There are things you can do to combat the conditions concrete saws face and ensure they start promptly and run efficiently. It begins with regular maintenance.
"Simple regular maintenance will help to greatly increase the productive life of concrete saws, while maintaining their future value," says Troy Halverson, senior service representative, Wacker Corp. "With the cost of saws ranging from a few hundred dollars for hand-held [models] to thousands for floor saws, routine preventive maintenance costs pennies on average over the life of the equipment."
Most problems affecting concrete saws are related to three key areas: air filtration, belt/chain tension and starters. Focusing on these areas goes a long way toward extending saw life.
Keep air flowing
Maintenance of a concrete saw's air filtration system can't be overemphasized. Check the operator's manual to determine the proper maintenance intervals and procedures for your particular model.
Currently, there are a few different types of filters available. Traditional foam/oil filters need to be checked and cleaned routinely. Wash in soap and water, then soak them in oil.
Halverson recommends cleaning or changing foam pre-filters whenever you refuel. "Consider having several pre-filters in plastic bags on site and ready to go to reduce downtime," he says.
These machines will also have a paper element. Recommendations for cleaning these filters have changed in recent years.
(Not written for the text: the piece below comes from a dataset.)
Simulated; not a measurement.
{"formula": "Nb3Mn8Ru", "space_group": "P3m1", "property": "Bader charges", "method": {"name": "r²SCAN, with Bader's analysis of the density", "program": "our DFT code", "known_error": "In our tests on over 100 crystals, our DFT code's and VASP's mean charges of an element differed by 0.01 e in the median, and by about 0.3 e at most, in perchlorates, where our DFT code's match a calculation with all the electrons."}, "notes": ["Sites are numbered by element in the order of the structure's list, and are given only where an element's atoms differ by 0.05 e or more.", "A Bader charge is not an oxidation state: in a salt it's usually smaller, and in an alloy it also counts how the atoms share the space.", "Our own script averages the atoms' charges, and gives any maximum of the density on a bond between two like atoms of a non-metal or metalloid to those atoms.", "Electrons between the atoms, as in an electride, count as an atom's unless the density has a maximum there.", "The remaining notes are on the crystal's structure and ground state.", "r²SCAN can give a metal moments that are too large, or that the real one lacks, and can choose the wrong order.", "r²SCAN's large moments on Mn made several metals' volumes over 5% too large in our tests."], "caution": "The crystal's structure or ground state is in some doubt; see the notes after the results.", "values": {"mean_charges_e": {"Nb": 0.73, "Mn": -0.16, "Ru": -0.91}, "charges_of_unlike_sites_e": {"Nb1": 0.8, "Nb2": 0.66, "Nb3": 0.74, "Mn1": -0.34, "Mn2": -0.1, "Mn3": -0.18, "Mn4": -0.1}, "mean_basin_volumes_Å3": {"Nb": 15.8, "Mn": 13.1, "Ru": 19.5}}, "structure": {"cell": {"a": 4.994, "c": 7.948}, "sites": [["Nb", "1a", 0, 0, 0], ["Nb", "1a", 0, 0, 0.3614], ["Nb", "1b", "1/3", "2/3", 0.513], ["Mn", "1c", "2/3", "1/3", 0.4348], ["Mn", "1c", "2/3", "1/3", 0.9349], ["Mn", "3d", 0.4939, 0.5061, 0.1831], ["Mn", "3d", 0.8392, 0.1608, 0.688], ["Ru", "1b", "1/3", "2/3", 0.8686]], "relaxed_in": "r²SCAN", "starting_structure": "a calculated one from the Open Quantum Materials Database"}, "ground_state": {"method": "r²SCAN", "program": "our DFT code", "energy_above_hull_meV_per_atom": 41, "magnetic_order": "antiferromagnetic"}, "notes_on_the_results": {"notes": ["The remaining notes are on the crystal's structure and ground state.", "A non-collinear magnetic order, of which none was calculated, is likely to be lower.", "In its magnetic order, a distortion strains the crystal by up to 1.1% and shifts atoms by up to 0.08 Å, which is averaged out in the structure that is given."]}, "run_times": {"this_property": ["Our DFT code, r²SCAN single point with Bader charges (24 atoms, 280 k-points, spin-polarised): 5.2 min on 16 vCPUs (AMD EPYC)."]}}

Historically, contractors were taught to clean them with compressed air. "But the combination of high-pressure air and abrasive concrete dust will eventually cause micro tears in the paper," says Joe Hickey, industrial products manager, STIHL, Inc. "Then, the dust will go right through and get into your engine."
It is now recommended that you visually inspect the main paper element for any damage and replace it if any is found. "Otherwise, this filter should not require frequent cleaning or changing," says Halverson. "If it does need service, gently tap it out on a flat surface. Never wash it. And when in doubt, toss it out and replace it."
Manufacturers are introducing new filtration systems in an effort to curtail damage done by concrete dust and slurry. Husqvarna's air cleaning system cleans the air via cyclonic force that removes any large particles. "You remove a lot of the dirt and debris before you take it into the air box," says Mike Ward, product manager, power cutters, Husqvarna. "Then it's filtered again through a three-stage filter."
STIHL offers a relatively new type of air filtration system, X2, that includes a manifold pre-filtration system, a paper element and a cotton flock filter. The company recommends that you don't clean these filters; in fact, don't even open the cover to examine them. "Filters actually clean a little better when they have some filter dust on them," Hickey explains. "At some point, it will get so clogged that no air will get into the engine. The machine won't rev up, or it may bog down and you will notice a drop in power. Then, change the filters."
To further reduce dust exposure to both the operator and machine, there are a number of attachments available that connect directly to the saw to collect dust at the source, notes Becky Gallert, demolition product manager, Wacker.
Manufacturers are also encouraging a move to wet cutting. In fact, some states are beginning to mandate the use of water because of the dangers of silicosis.